In an effective organization, assignments and projects are monitored continually. Monitoring well means consistently measuring performance and providing ongoing feedback to employees and work groups on their progress toward reaching their goals.
Regulatory requirements for monitoring performance include conducting progress reviews with employees where their performance is compared against their elements and standards. Ongoing monitoring provides the opportunity to check how well employees are meeting predetermined standards and to make changes to unrealistic or problematic standards. And by monitoring continually, unacceptable performance can be identified at any time during the appraisal period and assistance provided to address such performance rather than wait until the end of the period when summary rating levels are assigned.

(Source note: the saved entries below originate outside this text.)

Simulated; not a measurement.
{"formula": "TlSO2Cl", "space_group": "P2_1", "property": "band gap", "method": {"name": "HSE06, without phonons or spin–orbit coupling, but for the values that name the coupling", "program": "dft", "known_error": "In our tests on 150 semiconductors to which it gave 1 to 4 eV, HSE06 missed the measured gap by 0.3 eV on average, and was up to about 1 eV too narrow in ionic ones."}, "notes": ["HSE06's band edges were sought on its k-mesh, at points where the ground state's bands lie at or near their edges, and where its own levels pointed to a narrower gap. So a place that symmetry doesn't fix is usually taken from those bands, and is only rough.", "The change that spin–orbit coupling makes to the gap is from HSE06 made self-consistent with it.", "In our tests on five halides of Tl or Pb, HSE06's gap with the coupling was 0.4 to 1.0 eV narrower than the measured one.", "Coordinates of k are in the reciprocal axes of the conventional cell."], "caution": "The crystal's structure or ground state is in some doubt; see the notes after the results.", "structure": {"cell": {"a": 5.057, "b": 6.626, "c": 7.584, "beta": 115.39}, "sites": [["Tl", "2a", 0.1201, 0, 0.2754], ["S", "2a", 0.3993, 0.0801, 0.8755], ["Cl", "2a", 0.3485, 0.7716, 0.6584], ["O", "2a", 0.1179, 0.0677, 0.8853], ["O", "2a", 0.4152, 0.2431, 0.7512]], "relaxed_in": "r²SCAN+rVV10", "starting_structure": "a calculated one, made by putting other elements into a structure from the Materials Project or the Crystallography Open Database and relaxing it with the learned potential PET-OMat"}, "values": {"band_gap_eV": 3.49, "gap_type": "indirect", "valence_top_at": "near k = (0.29, 0, −0.1)", "conduction_bottom_at": "zone-boundary point k = (0.5, 0, −0.5)", "least_direct_gap_eV": 3.58, "least_direct_gap_at": "near k = (0.4, 0, −0.3)", "band_gap_with_spin_orbit_eV": 3.43, "least_direct_gap_with_spin_orbit_eV": 3.5}, "ground_state": {"method": "r²SCAN+rVV10", "program": "dft", "energy_above_hull_meV_per_atom": 71, "band_gap_eV": 2.75, "band_gap_with_spin_orbit_eV": 2.68, "magnetic_order": "none"}, "notes_on_the_results": {"notes": ["The remaining notes are on the crystal's structure and ground state.", "The crystal's relaxation moved far from the starting structure."]}, "run_times": {"this_property": ["HSE06 single point with band energies, 2 runs (10 atoms): 11 s (20 k-points, bands at 4 k-points) and 12 s (40 k-points, bands at 6 k-points) on 16 vCPUs (AMD EPYC).", "HSE06+SOC single point with band energies (10 atoms, 20 k-points, bands at 4 k-points): 62 s on 16 vCPUs (AMD EPYC).", "Together these used 23 vCPU-minutes."]}}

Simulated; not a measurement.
{"formula": "Sr2LaPaP4", "space_group": "P2/m", "property": "Bader charges", "method": {"name": "r²SCAN+rVV10, with Bader's analysis of the density", "program": "our DFT code", "known_error": "In our tests on over 100 crystals, our DFT code's and VASP's mean charges of an element differed by 0.01 e in the median, and by about 0.3 e at most, in perchlorates, where our DFT code's match a calculation with all the electrons."}, "notes": ["A Bader charge is not an oxidation state: in a salt it's usually smaller, and in an alloy it also counts how the atoms share the space.", "Our own script averages the atoms' charges, and gives any maximum of the density on a bond between two like atoms of a non-metal or metalloid to those atoms.", "The values leave out spin–orbit coupling.", "The remaining notes are on the crystal's structure and ground state.", "Few compounds of Pa have been made, so a missing competing phase is likelier than usual."], "caution": "The crystal's structure or ground state is in some doubt; see the notes after the results.", "values": {"mean_charges_e": {"Sr": 1.44, "La": 1.7, "Pa": 2.02, "P": -1.65}, "mean_basin_volumes_Å3": {"Sr": 19.6, "La": 21.8, "Pa": 21.0, "P": 33.5}}, "structure": {"cell": {"a": 7.333, "b": 4.234, "c": 7.359, "beta": 109.23}, "sites": [["Sr", "1a", 0, 0, 0], ["Sr", "1e", 0.5, 0.5, 0], ["La", "1f", 0, 0.5, 0.5], ["Pa", "1g", 0.5, 0, 0.5], ["P", "2m", 0.2624, 0, 0.7228], ["P", "2n", 0.2766, 0.5, 0.2822]], "relaxed_in": "r²SCAN+rVV10", "starting_structure": "a calculated one from the Alexandria database"}, "ground_state": {"method": "r²SCAN+rVV10", "program": "our DFT code", "energy_above_hull_meV_per_atom": 17, "magnetic_order": "none"}, "notes_on_the_results": {"notes": ["The remaining notes are on the crystal's structure and ground state.", "At its size, the gap in r²SCAN+rVV10 is typically 20 to 40% too narrow, by our tests, and can be under half the real one."]}, "run_times": {"this_property": ["Our DFT code, r²SCAN+rVV10 single point with Bader charges (8 atoms, 180 k-points): 44 s on 4 vCPUs (Intel Xeon)."]}}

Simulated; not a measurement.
{"formula": "Y3RhPt2In3", "space_group": "P-62m", "property": "electric field gradients and quadrupole couplings", "method": {"name": "r²SCAN", "program": "our DFT code", "known_error": "In our tests on 74 crystals, 83 quadrupole couplings of various elements lay typically 10% from the measured ones, and within 25% four times in five, though small ones can be far off."}, "notes": ["The gradients are for atoms at rest. Vzz is the tensor's principal value of largest size. A coupling is the size of eQVzz/h, for the isotope's tabulated quadrupole moment Q (Stone, IAEA, INDC(NDS)-0833, 2021). The gradients are calculated with harder PAW data than usual, which can change the gradients at elements other than Pt by about a tenth.", "Spin–orbit coupling is left out, which can move the gradients at and beside Pt and In. In our tests it moved some heavy elements' by next to nothing, and Bi's in Bi₂Se₃ by over half.", "The gradient at Pt is what is left of large parts that cancel. In our repeats of gradients over 0.3 × 10²¹ V/m² that passed our other checks, our DFT code's and VASP's sizes differed by over a quarter at 3 of 36 sites of Pd and 12 of 55 of Pt."], "caution": "Some of these results are doubtful; see the notes after them.", "values": {"sites": {"Y": {"Vzz_1e21_V_per_m2": 2.18, "asymmetry": 0.13}, "Rh": {"Vzz_1e21_V_per_m2": 5.44, "asymmetry": 0.0}, "In": {"Vzz_1e21_V_per_m2": -1.35, "asymmetry": 0.34, "isotope": "115In", "quadrupole_coupling_size_MHz": 25.2, "highest_NQR_line_MHz": 4.16}}}, "structure": {"cell": {"a": 7.611, "c": 3.856}, "sites": [["Y", "3f", 0.4072, 0, 0], ["Rh", "1a", 0, 0, 0], ["Pt", "2d", "1/3", "2/3", 0.5], ["In", "3g", 0.7459, 0, 0.5]], "relaxed_in": "r²SCAN", "starting_structure": "a calculated one from the Open Quantum Materials Database"}, "ground_state": {"method": "r²SCAN", "program": "our DFT code", "energy_above_hull_meV_per_atom": 0, "magnetic_order": "none"}, "notes_on_the_results": {"notes": ["By Löwdin's projections, Pt's d orbitals hold 9.06 electrons, and dxy + dx²−y² − (dxz + dyz)/2 − dz² is −0.02, with z along the axis of Vzz. These counts move charge from anions to cations, so they compare only between sites with like neighbours, and to about 0.03 electron. A positive imbalance makes Vzz more positive, but uneven p orbitals, which aren't counted, often outweigh it.", "At Y, Rh and In, a coarser mesh of k-points may change the gradient by up to a quarter, or by 0.04 × 10²¹ V/m² where it is small."]}, "run_times": {"this_property": ["Our DFT code, r²SCAN single point with electric field gradients (9 atoms, 2,541 k-points, 800 eV cutoff): 50 s on 16 vCPUs (AMD EPYC).", "Our DFT code, r²SCAN single point with electric field gradients (9 atoms, 1,377 k-points, 800 eV cutoff): 2.0 min on 4 vCPUs (AMD EPYC).", "Our DFT code, r²SCAN single point (9 atoms, 637 k-points): 33 s on 4 vCPUs (AMD EPYC).", "Together these used 23 vCPU-minutes."]}}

In an effective organization, employee developmental needs are evaluated and addressed. Developing in this instance means increasing the capacity to perform through training, giving assignments that introduce new skills or higher levels of responsibility, improving work processes, or other methods. Providing employees with training and developmental opportunities encourages good performance, strengthens job-related skills and competencies, and helps employees keep up with changes in the workplace, such as the introduction of new technology.
Carrying out the processes of performance management provides an excellent opportunity to identify developmental needs. During planning and monitoring of work, deficiencies in performance become evident and can be addressed. Areas for improving good performance also stand out, and action can be taken to help successful employees improve even further.
From time to time, organizations find it useful to summarize employee performance. This can be helpful for looking at and comparing performance over time or among various employees. Organizations need to know who their best performers are.
Within the context of formal performance appraisal requirements, rating means evaluating employee or group performance against the elements and standards in an employee's performance plan and assigning a summary rating of record. The rating of record is assigned according to procedures included in the organization's appraisal program. It is based on work performed during an entire appraisal period. The rating of record has a bearing on various other personnel actions, such as granting within-grade pay increases and determining additional retention service credit in a reduction in force.
In an effective organization, rewards are used well. Rewarding means recognizing employees, individually and as members of groups, for their performance and acknowledging their contributions to the agency's mission.
A basic principle of effective management is that all behavior is controlled by its consequences. Those consequences can and should be both formal and informal and both positive and negative.
Good performance is recognized without waiting for nominations for formal awards to be solicited. Recognition is an ongoing, natural part of day-to-day experience. A lot of the actions that reward good performance — like saying "Thank you" — don't require a specific regulatory authority. Nonetheless, awards regulations provide a broad range of forms that more formal rewards can take, such as cash, time off, and many nonmonetary items. The regulations also cover a variety of contributions that can be rewarded, from suggestions to group accomplishments.